Nothing stinks like a pile of unpublished writing.
--Sylvia Plath
No problem, though. I just need to re-read the second half of the novel and prune the thing down until I have a single page that captures the essence of that second half, right? Easy-peasy.
I have sat and looked hard at my unfinished synopsis, made notes to myself in the margins ("X's story; Y's story; Z's story"), paged through the manuscript, but I have not added a word to that unfinished work. Maybe, I thought, I would not be submitting this novel to this particular publisher. Most agents and publishers don't actually ask for synopses; they just want the pitch and maybe the first five or fifty pages.
However, I have over the last couple of years written a lot of short stories, which has been a good classroom for condensing large and complex ideas down into small spaces. Over lunch today, I described the job of writing a synopsis to Mighty Reader, and how it can't be just an enumeration of the plot, chapter-by-chapter. It must be, I said, a moving and interesting piece of writing in and of itself, it must be the novel in miniature, not a dry diagram of it.
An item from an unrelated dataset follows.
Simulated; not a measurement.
{"formula": "Cs2AgF8", "space_group": "C2/m", "property": "Bader charges", "method": {"name": "r²SCAN, with Bader's analysis of the density", "program": "our DFT code", "known_error": "In our tests on over 100 crystals, our DFT code's and VASP's mean charges of an element differed by 0.01 e in the median, and by about 0.3 e at most, in perchlorates, where our DFT code's match a calculation with all the electrons."}, "notes": ["Sites are numbered by element in the order of the structure's list, and are given only where an element's atoms differ by 0.05 e or more.", "A Bader charge is not an oxidation state: in a salt it's usually smaller, and in an alloy it also counts how the atoms share the space.", "Our own script averages the atoms' charges, and gives any maximum of the density on a bond between two like atoms of a non-metal or metalloid to those atoms.", "The remaining notes are on the crystal's structure and ground state.", "Where the moments lie on non-metals, the gap in r²SCAN can be far narrower than a hybrid functional's.", "r²SCAN can choose the wrong magnetic order, or give one to a crystal that really has none."], "caution": "The crystal's structure or ground state is in some doubt; see the notes after the results.", "structure": {"cell": {"a": 10.777, "b": 7.439, "c": 5.625, "beta": 105.82}, "sites": [["Cs", "4i", 0.3195, 0, 0.7804], ["Ag", "2a", 0, 0, 0], ["F", "4i", 0.1699, 0, 0.2187], ["F", "4i", 0.4264, 0, 0.356], ["F", "8j", 0.0525, 0.1852, 0.8137]], "relaxed_in": "r²SCAN", "starting_structure": "a calculated one from the Alexandria database"}, "values": {"mean_charges_e": {"Cs": 0.95, "Ag": 1.94, "F": -0.48}, "charges_of_unlike_sites_e": {"F1": -0.53, "F2": -0.37, "F3": -0.51}, "mean_basin_volumes_Å3": {"Cs": 36.4, "Ag": 9.9, "F": 15.9}}, "ground_state": {"method": "r²SCAN", "program": "our DFT code", "energy_above_hull_meV_per_atom": 47, "magnetic_order": "ferromagnetic", "kind_of_order_is_decided_in_this_method": false}, "notes_on_the_results": {"notes": ["The basins leave out 3% of the cell, where the density is under 0.001 electrons per bohr³.", "The remaining notes are on the crystal's structure and ground state.", "Started from a learned potential's guess instead, DFT relaxes the crystal into another form, with space group I4/mmm and 18.69 Å³ per atom, which is 35 meV per atom lower.", "Another structure of this formula, one from Alexandria in space group C2/m too but with its atoms arranged differently, lies 35 meV per atom below the crystal.", "The magnetic order is undecided, since the lowest states are too close to rank with confidence.", "The gap depends on the order: in r²SCAN and on the same k-points, another state, with opposed spins and no net moment, has a gap that is 0.13 eV wider."]}, "run_times": {"this_property": ["Our DFT code, r²SCAN single point with Bader charges (11 atoms, 252 k-points, spin-polarised): 47 s on 16 vCPUs (Intel Xeon)."]}}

"So it's essentially writing a very short story," Mighty Reader noted, not seeing that she had summed up the problem neatly in eight words. I am writing this post so that I will not at some future date mistakenly take credit for this idea, that a synopsis of a novel should be a short story, featuring all of the movement and life of a short story. It's a good idea, a clear and useful way of talking about synopses, an idea that I--the novelist of the house--wish I'd had myself.
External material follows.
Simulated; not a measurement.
{"formula": "Rb2WF7", "space_group": "Pmn2_1", "property": "magnetic ground state among collinear orders", "method": {"name": "r²SCAN+U (U = 3 eV on W)", "program": "dft", "known_error": "On oxides and halides with a U in our tests, it told rightly whether a magnet has a net moment or is an antiferromagnet in 158 of 184, missed measured ordered moments by 0.3 μB on average, and gave an order to 10 of 11 that really have none. Its competing phases and elements may have used any of our builds. Put on one zero, their energies agreed within 0.13 meV per atom in nine of ten, but about one magnetic run in fifty ended in another state."}, "notes": ["The moments are spins alone, and a site's is that within a sphere whose radius is about 0.4 of its atom's shortest bond. That holds only a third to three quarters of a 4d or 5d ion's spin.", "The values with spin–orbit coupling rest on a further run, with no atom moved and the spins started along c. All the others leave it out.", "This is the lowest state found from eight collinear starts.", "The gap in r²SCAN+U may be too narrow, but a U on Mo or W can also open a gap in a crystal that is really a metal.", "The magnetic orders were compared without spin–orbit coupling, which is strong on W, and can change which is lowest.", "A U can give moments to a compound with one d electron that really has none, as it does the metal SrVO₃, and VO₂, whose ions really pair.", "With a U, an order of the d orbitals can distort a crystal far more than it really does."], "caution": "Some of these results are doubtful; see the notes after them.", "values": {"magnetic_order": "ferromagnetic", "kind_of_order_is_decided_in_this_method": false, "net_moment_μB_per_formula_unit": 1.0, "magnetisation_T": 0.064, "site_moments_μB": {"W": 0.47}, "with_spin_orbit": {"sizes_of_spin_moments_μB": {"W": 0.46}, "net_spin_moment_μB_per_formula_unit": 0.97}, "without_it_on_the_same_k_points": {"sizes_of_spin_moments_μB": {"W": 0.47}, "net_spin_moment_μB_per_formula_unit": 1.0}}, "structure": {"cell": {"a": 6.018, "b": 10.349, "c": 5.873}, "sites": [["Rb", "2a", 0, 0.0063, 0], ["Rb", "2a", 0, 0.3573, 0.4968], ["W", "2a", 0, 0.7593, 0.5088], ["F", "2a", 0, 0.9499, 0.4941], ["F", "4b", 0.193, 0.6089, 0.5231], ["F", "4b", 0.2098, 0.7976, 0.2631], ["F", "4b", 0.2205, 0.8047, 0.741]], "relaxed_in": "r²SCAN+U (U = 3 eV on W)", "starting_structure": "a guess, made by putting other elements into another crystal's structure, and relaxing or resizing it with learned potentials"}, "ground_state": {"method": "r²SCAN+U", "program": "dft", "energy_above_hull_meV_per_atom": 0}, "notes_on_the_results": {"notes": ["The lowest orders that were compared lie within 1 meV per magnetic atom of each other, so in this method the crystal would order only below about 10 K, if at all, unless other pairs of spins couple more strongly.", "The crystal's relaxation began in space group Pmmn with 20 atoms in the primitive cell, and didn't keep that symmetry.", "The magnetic order is undecided, since the lowest states are too close to rank with confidence. One of them has opposed spins and no net moment, and the values are for another.", "The electrons with a U may settle in several states, and this is the lowest that a search found in this cell. The orbitals with a U have less symmetry than the starting structure, and the atoms were free to follow."]}}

Anyway, there it is: a short story. I can work with that. I can write a short story version of this novel. If perchance some other novelist stumbles across this post at some point, hopefully this idea will be useful to her. Don't worry about writing a summary: write it as a short story. Which is what I'll be doing instead of blogging for the next little while. And if the indie publisher for whom I'm doing this work decides to pass on my novel, I will at least have had the experience of writing a synopsis, and writing more of these for future novels won't seem like such an impossible task. Or so I say now. I haven't actually finished writing this one.